Brazilian Foreign Policy and Venezuela

Former Brazilian President Fernando Henrique Cardoso wrote an op-ed about Venezuela (h/t Vinod Sreeharsha, a U.S. reporter in Brazil).

He argues that Donald Trump's basic goal is a unilateral global system dominated by the United States. That, he says, is not in Brazil's interest to support, especially because Trump will only be in the White House so long. It's bad for Brazil's image. That brings him to Venezuela, where he says Itamaraty needs to more forcefully reject U.S. policy:

Apoiar a oposição venezuelana é uma coisa. Imaginar que se deva fazer o que foi feito na Líbia, pensando que forças externas podem reconstruir a democracia no país, é ignorar os fatos. Os desatinos verbais têm sido de tal ordem que resta o consolo de ver os militares recordarem que temos uma tradição de altanaria e soberania a respeitar, soberania nossa e dos demais países. 
Bom mesmo seria ver o Itamaraty voltar a ser coerente com sua tradição: ressaltar e criticar o autoritarismo predominante na Venezuela, apoiar a oposição, dar acolhida às vítimas do arbítrio do atual governo e manter acesa a chama democrática. Abrir espaço para que terceiros países, mormente distantes da América do Sul, queiram resolver o drama político pela força não nos convém e fere nossas melhores tradições de atuação internacional.
Here is your basic Google Translate of it:
 Supporting the Venezuelan opposition is one thing. To imagine that one should do what has been done in Libya, thinking that external forces can rebuild democracy in the country, is to ignore the facts. The verbal nonsense has been such that there is the consolation of seeing the military remember that we have a tradition of haughtiness and sovereignty to respect, our sovereignty and the other countries. 
It would be good to see Itamaraty again consistent with its tradition: to emphasize and criticize the predominant authoritarianism in Venezuela, to support the opposition, to welcome the victims of the will of the current government and to keep the democratic flame burning.

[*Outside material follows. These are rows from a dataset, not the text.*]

We ran LC-ωPBE-D3(BJ)/SMD//B3LYP-D4 on the aqueous cleavage of the Si-O bond of SiH(OH)2-OSiH3 (a cluster model of hydrogen silsesquioxane) by acid hydrolysis with H3O⁺ (3 further explicit waters, etchant at 1 mol/L, associative path) (remark: this method missed its lab check; probably too high, as the hydronium must stay beside the bond) and found that its G(reactant complex) − G(separated reactants) at 25 °C is 35.8 kJ mol⁻¹, its activation free energy ΔG‡ from the isolated reactants to TS1 at 25 °C (H transfer with formation of the Si-O bond) is 85.0 kJ mol⁻¹, its Gibbs energy of the addition intermediate at 25 °C measured from the isolated reactants is 80.7 kJ mol⁻¹, its ΔG_TS2 (Si-O breaking + H transfer, T = 25 °C, relative to the free reactants) is 82.5 kJ mol⁻¹ and its Gibbs free energy of the product complex relative to the separated reactants at 25 °C is 49.9 kJ mol⁻¹.
When the aqueous cleavage of the Si-Cl bond of SiH(SiH3)2-Cl (a cluster model of silicon after a halogen's etch) by acid hydrolysis with H3O⁺ (3 further explicit waters, etchant at 1 mol/L, direct path with no adduct) is calculated with PBE0-D3(BJ)/SMD//B3LYP-D4 (remark: this method missed its lab check; probably too high, as the hydronium must stay beside the bond), the G(reactant complex) − G(separated reactants) at 25 °C is 35.0 kJ mol⁻¹, the transition-state free energy relative to infinitely separated reactants at 25 °C (Si–O bond forms as Si–Cl bond breaks) is 107.9 kJ mol⁻¹ and the Gibbs free energy of the product complex relative to the separated reactants at 25 °C is 55.5 kJ mol⁻¹.
We ran r2SCAN-D4/SMD//B3LYP-D4 on the aqueous oxidation of the Si-Si bond of SiH-Si across the dimer of a nine-atom cage cut from Si(100) and capped with H (a cluster model of silicon) by HO2⁻ (with 3 extra water molecules treated explicitly, 1 mol L⁻¹ etchant, oxidation via a multistep mechanism) (remark: this method missed its lab check) and found that its G(reactant complex) − G(separated reactants) at 25 °C is 22.5 kJ mol⁻¹, its Gibbs free energy change at 25 °C from the separated reactants to transition state 1 (Si-O bond-forming step) is 30.7 kJ mol⁻¹, its Gibbs energy change on forming the intermediate (bond not yet broken) from the isolated reactants at 25 °C is 15.0 kJ mol⁻¹, its free energy of the second transition state (formation of the Si-O bond with cleavage of the Si-Si and O-O bonds) with respect to the isolated reactants at 25 °C is 12.5 kJ mol⁻¹ and its Gibbs free energy of the product complex relative to the separated reactants at 25 °C is -478.0 kJ mol⁻¹.
We ran ωB97M-V/C-PCM//B3LYP-D4 on the aqueous cleavage of the Si-Si bond of Si(OH)-Si under the dimer of a nine-atom cage cut from Si(100) and capped with H (a cluster model of silicon) by HF (extra explicit waters: 3, etchant: 1 M, mechanism: associative) (remark: this method missed its lab check) and found that its G(reactant complex) − G(separated reactants) at 25 °C is 20.1 kJ mol⁻¹, its ΔG for forming the first intermediate, an adduct, from the separate reactants at 25 °C is 66.1 kJ mol⁻¹, its Gibbs free energy ΔG at 25 °C of the second transition state, in which the Si–Si bond breaks, referenced to infinitely separated reactants is 85.7 kJ mol⁻¹, its G_rel of intermediate 2 after bond scission and attachment of a new group to the center (25 °C, reference: separated reactants) is 78.0 kJ mol⁻¹, its G(TS3, 2 H transfers) − ΣG(isolated reactants) at 25 °C is 79.4 kJ mol⁻¹ and its Gibbs free energy of the product complex relative to the separated reactants at 25 °C is -82.2 kJ mol⁻¹.
We ran PBE0-D3(BJ)/SMD//B3LYP-D4 on Si nitride Si-N scission by H3PO4 (Si(NH2)2F-NH2 cluster, aqueous phase) (extra explicit waters: 3, etchant: 1 M, mechanism: associative) (remark: this method missed its lab check) and found that its G(reactant complex) − G(separated reactants) at 25 °C is -6.3 kJ mol⁻¹, its Gibbs free energy change at 25 °C from the separated reactants to transition state 1 (Si-O bond-forming step) is 4.8 kJ mol⁻¹, its ΔG for forming the first intermediate, an adduct, from the separate reactants at 25 °C is -40.3 kJ mol⁻¹, its G_rel of the 2nd TS (H transfer, 25 °C, reference: reactants at infinite separation) is -38.2 kJ mol⁻¹, its ΔG of the second intermediate vs. separated reactants (adduct, 25 °C) is -74.9 kJ mol⁻¹ and its relative Gibbs energy of the third transition state (Si-O bond formation, 25 °C, separated reactants = 0) is -34.9 kJ mol⁻¹.
We ran ωB97M-V/C-PCM//B3LYP-D4 on Si–N bond cleavage by HF together with H3O⁺ in the silicon nitride cluster model Si(NHSiH3)3-NH2 in aqueous solution (associative reaction path, 1 M etchant as a preformed complex, 3 added explicit waters) (remark: this method missed its lab check) and found that its G(reactant complex) − G(separated reactants) at 25 °C is -38.6 kJ mol⁻¹, its Gibbs free energy of the first transition state (Si-F bond formation and 2 H transfers) relative to the separated reactants at 25 °C is -5.5 kJ mol⁻¹, its ΔG for forming the first intermediate, an adduct, from the separate reactants at 25 °C is -54.3 kJ mol⁻¹, its G_rel of the 2nd TS (H transfer, 25 °C, reference: reactants at infinite separation) is -52.9 kJ mol⁻¹, its ΔG of the second intermediate vs. separated reactants (adduct, 25 °C) is -84.4 kJ mol⁻¹ and its Gibbs free energy of TS3 (Si-N bond cleavage) relative to the separated reactants at 25 °C is -50.2 kJ mol⁻¹.
We ran r2SCAN-D4/SMD//B3LYP-D4 on the aqueous cleavage of the Ge-H bond of Ge(GeH3)(OH)2-H (a cluster model of germanium) by OH⁻ (3 further explicit waters, etchant at 1 mol/L, associative path) (remark: this method missed its lab check) and found that its G(reactant complex) − G(separated reactants) at 25 °C is 6.7 kJ mol⁻¹, its Gibbs free energy change at 25 °C from the separated reactants to transition state 1 (Ge-O bond-forming step) is 33.7 kJ mol⁻¹, its ΔG for forming the first intermediate, an adduct, from the separate reactants at 25 °C is 19.2 kJ mol⁻¹, its Gibbs free energy of TS2 (Ge–H bond cleavage) relative to the separated reactants at 25 °C is 85.3 kJ mol⁻¹, its G_rel of intermediate 2 after bond scission and attachment of a new group to the center (25 °C, reference: separated reactants) is 70.2 kJ mol⁻¹ and its G(TS3, 2 H transfers) − ΣG(isolated reactants) at 25 °C is 76.2 kJ mol⁻¹.
When the aqueous cleavage of the Si-N bond of Si(NH2)2F-NHSiH3 (a cluster model of silicon nitride) by H2SO4 (3 further explicit waters, etchant at 1 mol/L, its parts already together, associative path) is calculated with r2SCAN-D4/SMD//B3LYP-D4 (remark: this method missed its lab check), the G(reactant complex) − G(separated reactants) at 25 °C is -15.8 kJ mol⁻¹, the Gibbs free energy change at 25 °C from the separated reactants to transition state 1 (Si-O bond-forming step) is -4.1 kJ mol⁻¹, the ΔG for forming the first intermediate, an adduct, from the separate reactants at 25 °C is -33.8 kJ mol⁻¹, the ΔG of the second intermediate vs. separated reactants (adduct, 25 °C) is -49.9 kJ mol⁻¹, the relative Gibbs energy of intermediate 3 (adduct, 25 °C, separated reactants = 0) is -88.0 kJ mol⁻¹ and the ΔG (separated reactants → TS4, Si–O bond forms, T = 25 °C) is -57.8 kJ mol⁻¹.
We ran ωB97M-V/C-PCM//B3LYP-D4 on the reaction of NH3 with Si(OH)2F–OSi(OH)3 (model compound for SiO2) that cleaves the Si–O linkage in aqueous solution (extra explicit waters: 3, etchant: 1 M, mechanism: associative) (remark: this method missed its lab check) and found that its G(reactant complex) − G(separated reactants) at 25 °C is 2.4 kJ mol⁻¹, its Gibbs free energy change at 25 °C from the separated reactants to transition state 1 (Si-N bond-forming step) is 32.7 kJ mol⁻¹, its ΔG for forming the first intermediate, an adduct, from the separate reactants at 25 °C is 14.9 kJ mol⁻¹, its G_rel(TS2) at 25 °C (Si–O bond making, isolated reactants = 0) is 56.7 kJ mol⁻¹, its ΔG of the second intermediate vs. separated reactants (adduct, 25 °C) is 48.4 kJ mol⁻¹ and its G(TS3, 3 H transfers) − ΣG(isolated reactants) at 25 °C is 90.5 kJ mol⁻¹.
When the reaction Si(OH)F2-OSiH3 + CH3COOH (aq, Si-O cleavage, SiO2 cluster model) (extra explicit waters: 3, etchant: 1 M, mechanism: associative) is calculated with PBE0-D3(BJ)/SMD//B3LYP-D4 (remark: this method missed its lab check), the G(reactant complex) − G(separated reactants) at 25 °C is 12.3 kJ mol⁻¹, the Gibbs energy of the addition intermediate at 25 °C measured from the isolated reactants is 41.3 kJ mol⁻¹, the relative Gibbs energy of TS2 at 25 °C (Si-O cleavage and 2 H transfers, separated reactants set to zero) is 78.1 kJ mol⁻¹ and the Gibbs free energy of the product complex relative to the separated reactants at 25 °C is 49.5 kJ mol⁻¹.
We ran r2SCAN-D4/SMD//B3LYP-D4 on the scission of the B–O bond in the borosilicate glass model cluster B(OH)2-OSi(OH)3 by aqueous OH⁻ (extra explicit waters: 3, etchant: 1 M, mechanism: associative) (remark: this method missed its lab check) and found that its G(reactant complex) − G(separated reactants) at 25 °C is -31.0 kJ mol⁻¹, its activation free energy ΔG‡ from the isolated reactants to TS1 at 25 °C (H transfer with formation of the B-O bond) is 10.5 kJ mol⁻¹, its Gibbs energy of the addition intermediate at 25 °C measured from the isolated reactants is -31.6 kJ mol⁻¹, its Gibbs free energy of TS2 (B–O bond cleavage) relative to the separated reactants at 25 °C is 9.3 kJ mol⁻¹ and its Gibbs free energy of the product complex relative to the separated reactants at 25 °C is -35.4 kJ mol⁻¹.
When the aqueous cleavage of the Si-N bond of Si(NHSiH3)(NH2)2-NH2 (a cluster model of silicon nitride) by OH⁻ (3 further explicit waters, etchant at 1 mol/L, associative path) is calculated with PBE0-D3(BJ)/SMD//B3LYP-D4 (remark: this method missed its lab check), the G(reactant complex) − G(separated reactants) at 25 °C is 23.0 kJ mol⁻¹, the Gibbs free energy change at 25 °C from the separated reactants to transition state 1 (Si-O bond-forming step) is 64.5 kJ mol⁻¹, the ΔG for forming the first intermediate, an adduct, from the separate reactants at 25 °C is 35.7 kJ mol⁻¹, the G_rel of the 2nd TS (H transfer, 25 °C, reference: reactants at infinite separation) is 35.2 kJ mol⁻¹, the ΔG of the second intermediate vs. separated reactants (adduct, 25 °C) is 21.3 kJ mol⁻¹ and the Gibbs free energy of the product complex relative to the separated reactants at 25 °C is -35.1 kJ mol⁻¹.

To open space for third countries, which are far from South America, to resolve the political drama by force, does not suit us and hurts our best traditions of international action.
Indeed, Brazil's traditional foreign policy is regional with a global look that has varied from president to president (with Lula it was very strong, less so with Dilma). The UN was a place for Brazil to make its mark, not fodder for empty globalist conspiracy theories. Under Bolsonaro, Brazil has no foreign policy identity beyond following Trump. In January I wrote about how Brazil would at any other time be taking a lead role to address the Venezuelan crisis, but now Bolsonaro is passive, almost subservient. FHC sees this as a problem for Brazil. At a minimum, it doesn't seem to advance Brazilian interests.